DESCRIPTION OF THE REGISTRANTS SECURITIES
REGISTERED PURSUANT TO SECTION 12 OF THE
SECURITIES EXCHANGE ACT OF 1934
The following is a description of the common stock of Marlin Business Services Corp. (the Company, we or our), which is the only security of the Company registered pursuant to Section 12 of the Securities Exchange Act of 1934, as amended (the Exchange Act).
We are incorporated in the Commonwealth of Pennsylvania and the rights of our shareholders are generally covered by our Amended and Restated Articles of Incorporation (the Articles), our Amended and Restated Bylaws (the Bylaws) and the applicable provisions of the Pennsylvania Business Corporation Law (PBCL).

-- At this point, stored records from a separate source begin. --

Values estimated by a neural network for real and hypothetical materials:

orthorhombic calcium technetium fluoride (Ca3TcF2) (Cmcm, #63) | ML-r2SCAN + spin-orbit coupling | magnitude of the conduction-band spin splitting: 0 meV
orthorhombic rubidium thallium selenide (RbTlSe) (Pnma, #62) | ML-r2SCAN + spin-orbit coupling | magnitude of the conduction-band spin splitting: 0 meV
cubic cesium lithium rubidium bromide (Cs2LiRbBr6) (Fm-3m, #225) | ML-r2SCAN + spin-orbit coupling | magnitude of the conduction-band spin splitting: 0 meV
tetragonal francium lithium zinc sulfide (FrLiZnS2) (I-4m2, #119) | ML-r2SCAN + spin-orbit coupling | magnitude of the conduction-band spin splitting: 0 meV
monoclinic C2H6AlCl3Se (P2_1/c, #14) | ML-r2SCAN + spin-orbit coupling | magnitude of the conduction-band spin splitting: 0 meV
orthorhombic ZnKCsPH (Cmc2_1, #36) | ML-r2SCAN + spin-orbit coupling | magnitude of the conduction-band spin splitting: 0 meV
triclinic C15H14ClNO3 (P-1, #2) | ML-r2SCAN + spin-orbit coupling | magnitude of the conduction-band spin splitting: 0 meV
triclinic C8H18N2Se (P-1, #2) | ML-r2SCAN + spin-orbit coupling | magnitude of the conduction-band spin splitting: 0 meV
monoclinic bismuth aluminum oxide (Bi4Al2O9) (P2_1/c, #14) | ML-r2SCAN + spin-orbit coupling | magnitude of the conduction-band spin splitting: 0 meV
triclinic TaHCl6 (P-1, #2) | ML-r2SCAN + spin-orbit coupling | magnitude of the conduction-band spin splitting: 0 meV
Ba3SnCl8 (I4/mmm) | ML-r2SCAN + spin-orbit coupling | magnitude of the conduction-band spin splitting: 0 meV
orthorhombic rubidium tantalum selenide (Rb4Ta2Se11) (Pca2_1, #29) | ML-r2SCAN + spin-orbit coupling | magnitude of the conduction-band spin splitting: 2 meV
TlInTi2Se6 (P-1) | ML-r2SCAN + spin-orbit coupling | magnitude of the conduction-band spin splitting: 0 meV
Cs4Ag2SbP (Amm2) | ML-r2SCAN + spin-orbit coupling | magnitude of the conduction-band spin splitting: 0 meV
triclinic Cu2Sb4P8H8S3N4 (P-1, #2) | ML-r2SCAN + spin-orbit coupling | magnitude of the conduction-band spin splitting: 0 meV
monoclinic C15H13In3O2S (P2_1/c, #14) | ML-r2SCAN + spin-orbit coupling | magnitude of the conduction-band spin splitting: 0 meV
Rb6U2W4O21 (P-1) | ML-r2SCAN + spin-orbit coupling | magnitude of the conduction-band spin splitting: 0 meV
rhombohedral sodium rhodium oxide (NaRhO2) (R-3m, #166) | ML-r2SCAN + spin-orbit coupling | magnitude of the conduction-band spin splitting: 0 meV
cubic elpasolite YKCs2F6 | ML-r2SCAN + spin-orbit coupling | magnitude of the conduction-band spin splitting: 0 meV
triclinic C8H10Cl2N6Zn (P-1, #2) | ML-r2SCAN + spin-orbit coupling | magnitude of the conduction-band spin splitting: 0 meV
tetragonal potassium mercury fluoride (K3Hg2F7) (I4/mmm, #139) | ML-r2SCAN + spin-orbit coupling | magnitude of the conduction-band spin splitting: 0 meV
monoclinic C6H5Ag2BrO5S (P2_1/c, #14) | ML-r2SCAN + spin-orbit coupling | magnitude of the conduction-band spin splitting: 0 meV
orthorhombic KSiON (Cmce, #64) | ML-r2SCAN + spin-orbit coupling | magnitude of the conduction-band spin splitting: 0 meV
monoclinic C11H10O3N2S (Cm, #8) | ML-r2SCAN + spin-orbit coupling | magnitude of the conduction-band spin splitting: 0 meV
RbNF6 (Cm) | ML-r2SCAN + spin-orbit coupling | magnitude of the conduction-band spin splitting: 0 meV
rhombohedral silver scandium titanium selenide (Ag3Sc3TiSe8) (R-3m, #166) | ML-r2SCAN + spin-orbit coupling | magnitude of the conduction-band spin splitting: 0 meV
KLi2AsO4 (I-42m) | ML-r2SCAN + spin-orbit coupling | magnitude of the conduction-band spin splitting: 0 meV
LaMoBO6 (P21) | ML-r2SCAN + spin-orbit coupling | magnitude of the conduction-band spin splitting: 3 meV
orthorhombic Sr2Ba2Se3O (Ama2, #40) | ML-r2SCAN + spin-orbit coupling | magnitude of the conduction-band spin splitting: 0 meV
trigonal KSbAs2O8 (P-3, #147) | ML-r2SCAN + spin-orbit coupling | magnitude of the conduction-band spin splitting: 0 meV
rhombohedral magnesium indium titanium oxide (MgIn2TiO6) (R3, #146) | ML-r2SCAN + spin-orbit coupling | magnitude of the conduction-band spin splitting: 0 meV
triclinic C9H15PO4 (P-1, #2) | ML-r2SCAN + spin-orbit coupling | magnitude of the conduction-band spin splitting: 0 meV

amorphous SiO2/HfO2 with an oxide layer of Bi, at 3.6×10¹⁴ cations/cm²; ML-r2SCAN (remark: a learned potential made the glass; this method failed a lab check; the HfO2 is largely crystalline); ΔV$_{th}$ -0.719 V
stack with a mixed oxide of barium (75%) and thorium (25%) between amorphous SiO$_2$ and amorphous HfO$_2$; ML-r2SCAN (remark: a learned potential made the glass; this method failed a lab check; the HfO2 is largely crystalline); ΔV$_{th}$ -1.148 V
stack with a mixed oxide of thulium (75%) and magnesium (25%) between amorphous SiO$_2$ and amorphous HfO$_2$; ML-r2SCAN (remark: a learned potential made the glass; this method failed a lab check; the HfO2 is largely crystalline); ΔV$_{th}$ -0.273 V
stack with a mixed oxide of strontium (75%) and barium (25%) between amorphous SiO$_2$ and amorphous HfO$_2$; ML-r2SCAN (remark: a learned potential made the glass; this method failed a lab check; the HfO2 is largely crystalline); ΔV$_{th}$ -1.231 V
stack with a mixed oxide of praseodymium (75%) and scandium (25%) between amorphous SiO$_2$ and amorphous HfO$_2$; ML-r2SCAN (remark: a learned potential made the glass; this method failed a lab check; the HfO2 is largely crystalline); ΔV$_{th}$ -0.518 V
amorphous SiO2/HfO2 with an oxide layer of 75% W and 25% Ge; ML-r2SCAN (remark: a learned potential made the glass; this method failed a lab check; the HfO2 is largely crystalline); ΔV$_{th}$ -0.193 V
stack with Pa oxide between amorphous SiO$_2$ and amorphous HfO$_2$; ML-r2SCAN (remark: a learned potential made the glass; this method failed a lab check; the HfO2 is largely crystalline); ΔV$_{th}$ -0.213 V
stack with a mixed oxide of gallium (50%) and phosphorus (50%) between amorphous SiO$_2$ and amorphous HfO$_2$; ML-r2SCAN (remark: a learned potential made the glass; this method failed a lab check; the HfO2 is largely crystalline); ΔV$_{th}$ -0.156 V
stack with a mixed oxide of germanium (50%) and calcium (50%) between amorphous SiO$_2$ and amorphous HfO$_2$; ML-r2SCAN (remark: a learned potential made the glass; this method failed a lab check; the HfO2 is largely crystalline); ΔV$_{th}$ -0.468 V
stack with a mixed oxide of molybdenum (75%) and indium (25%) between amorphous SiO$_2$ and amorphous HfO$_2$; ML-r2SCAN (remark: a learned potential made the glass; this method failed a lab check; the HfO2 is largely crystalline); ΔV$_{th}$ -0.233 V
amorphous SiO2/HfO2 with an oxide layer of 75% Ca and 25% Lu; ML-r2SCAN (remark: a learned potential made the glass; this method failed a lab check; the HfO2 is largely crystalline); ΔV$_{th}$ -0.737 V
stack with a mixed oxide of titanium (75%) and mercury (25%) between amorphous SiO$_2$ and amorphous HfO$_2$; ML-r2SCAN (remark: a learned potential made the glass; this method failed a lab check; the HfO2 is largely crystalline); ΔV$_{th}$ -0.425 V
stack with a mixed oxide of tungsten (75%) and dysprosium (25%) between amorphous SiO$_2$ and amorphous HfO$_2$; ML-r2SCAN (remark: a learned potential made the glass; this method failed a lab check; the HfO2 is largely crystalline); ΔV$_{th}$ -0.201 V
amorphous SiO2/HfO2 with an oxide layer of 75% Nb and 25% Ge; ML-r2SCAN (remark: a learned potential made the glass; this method failed a lab check; the HfO2 is largely crystalline); ΔV$_{th}$ -0.188 V
stack with a mixed oxide of cesium (50%) and scandium (50%) between amorphous SiO$_2$ and amorphous HfO$_2$; ML-r2SCAN (remark: a learned potential made the glass; this method failed a lab check; the HfO2 is largely crystalline); ΔV$_{th}$ -1.089 V
stack with a mixed oxide of gadolinium (75%) and zirconium (25%) between amorphous SiO$_2$ and amorphous HfO$_2$; ML-r2SCAN (remark: a learned potential made the glass; this method failed a lab check; the HfO2 is largely crystalline); ΔV$_{th}$ -0.352 V
stack with a mixed oxide of tantalum (75%) and lanthanum (25%) between amorphous SiO$_2$ and amorphous HfO$_2$; ML-r2SCAN (remark: a learned potential made the glass; this method failed a lab check; the HfO2 is largely crystalline); ΔV$_{th}$ -0.264 V
stack with a mixed oxide of beryllium (75%) and thallium (25%) between amorphous SiO$_2$ and amorphous HfO$_2$; ML-r2SCAN (remark: a learned potential made the glass; this method failed a lab check; the HfO2 is largely crystalline); ΔV$_{th}$ -0.296 V
amorphous SiO2/HfO2 with an oxide layer of 75% B and 25% Yb; ML-r2SCAN (remark: a learned potential made the glass; this method failed a lab check; the HfO2 is largely crystalline); ΔV$_{th}$ -0.160 V
stack with a mixed oxide of lutetium (75%) and beryllium (25%) between amorphous SiO$_2$ and amorphous HfO$_2$; ML-r2SCAN (remark: a learned potential made the glass; this method failed a lab check; the HfO2 is largely crystalline); ΔV$_{th}$ -0.202 V
stack with a mixed oxide of phosphorus (75%) and praseodymium (25%) between amorphous SiO$_2$ and amorphous HfO$_2$; ML-r2SCAN (remark: a learned potential made the glass; this method failed a lab check; the HfO2 is largely crystalline); ΔV$_{th}$ -0.513 V
stack with a mixed oxide of zirconium (75%) and neodymium (25%) between amorphous SiO$_2$ and amorphous HfO$_2$; ML-r2SCAN (remark: a learned potential made the glass; this method failed a lab check; the HfO2 is largely crystalline); ΔV$_{th}$ -0.225 V
stack with a mixed oxide of thallium (75%) and magnesium (25%) between amorphous SiO$_2$ and amorphous HfO$_2$; ML-r2SCAN (remark: a learned potential made the glass; this method failed a lab check; the HfO2 is largely crystalline); ΔV$_{th}$ -1.049 V
stack with a mixed oxide of yttrium (75%) and lithium (25%) between amorphous SiO$_2$ and amorphous HfO$_2$; ML-r2SCAN (remark: a learned potential made the glass; this method failed a lab check; the HfO2 is largely crystalline); ΔV$_{th}$ -0.562 V
stack with a mixed oxide of yttrium (75%) and europium (25%) between amorphous SiO$_2$ and amorphous HfO$_2$; ML-r2SCAN (remark: a learned potential made the glass; this method failed a lab check; the HfO2 is largely crystalline); ΔV$_{th}$ -0.406 V
stack with a mixed oxide of strontium (75%) and tungsten (25%) between amorphous SiO$_2$ and amorphous HfO$_2$; ML-r2SCAN (remark: a learned potential made the glass; this method failed a lab check; the HfO2 is largely crystalline); ΔV$_{th}$ -0.915 V
amorphous SiO2/HfO2 with an oxide layer of 50% Ra and 50% Tm; ML-r2SCAN (remark: a learned potential made the glass; this method failed a lab check; the HfO2 is largely crystalline); ΔV$_{th}$ -0.699 V
ThO_x-inserted amorphous SiO$_2$/HfO$_2$ at a cation dose of 10.9×10¹⁴ cm⁻²; ML-r2SCAN (remark: a learned potential made the glass; this method failed a lab check; the HfO2 is largely crystalline); ΔV$_{th}$ -0.413 V
amorphous SiO2/HfO2 with an oxide layer of 75% P and 25% Ba; ML-r2SCAN (remark: a learned potential made the glass; this method failed a lab check; the HfO2 is largely crystalline); ΔV$_{th}$ -0.749 V
stack with a mixed oxide of lutetium (50%) and holmium (50%) between amorphous SiO$_2$ and amorphous HfO$_2$; ML-r2SCAN (remark: a learned potential made the glass; this method failed a lab check; the HfO2 is largely crystalline); ΔV$_{th}$ -0.285 V
stack with W oxide between amorphous SiO$_2$ and amorphous HfO$_2$; ML-r2SCAN (remark: a learned potential made the glass; this method failed a lab check; the HfO2 is largely crystalline); ΔV$_{th}$ -0.222 V
amorphous SiO2/HfO2 with an oxide layer of 75% Cs and 25% Eu; ML-r2SCAN (remark: a learned potential made the glass; this method failed a lab check; the HfO2 is largely crystalline); ΔV$_{th}$ -1.865 V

This description of our common stock is qualified by, and should be read in conjunction with, the Articles and the Bylaws, both of which are exhibits to the Annual Report on Form 10-K of which this exhibit forms a part, as well as the applicable provisions of the PBCL.
Authorized Capital Stock
Our authorized capital stock consists of 75,000,000 shares of common stock, par value $0.01 per share, and 5,000,000 shares of preferred stock, par value $0.01 per share. All outstanding shares of common stock are fully paid and non-assessable.
Description of Common Stock
Each holder of record of common stock is entitled to one vote for each share of common stock standing in the holders name on the books of the Company. The holders of common stock vote together as a single class on all matters submitted to shareholders for a vote. The holders of the common stock elect the directors in the manner prescribed by the Bylaws. The holders of common stock do not have cumulative voting rights.
Dividends and Other Distributions.
Subject to the prior rights and preferences, if any, applicable to shares of the preferred stock, the holders of common stock are entitled to participate in such dividends, whether in cash, stock or otherwise, as may be declared by the Board of Directors from time to time out of funds of the Company legally available therefor.
In the event of any voluntary or involuntary liquidation, dissolution, or winding-up of the Company, after all creditors of the Company have been paid in full and after payment of all sums payable in respect of preferred stock, if any, the holders of the common stock are entitled to share ratably on a share-for-share basis in all distributions of assets pursuant to such voluntary or involuntary liquidation, dissolution, or winding-up of the Company.
Holders of our common stock do not have any conversion, redemption, sinking fund or preemptive rights.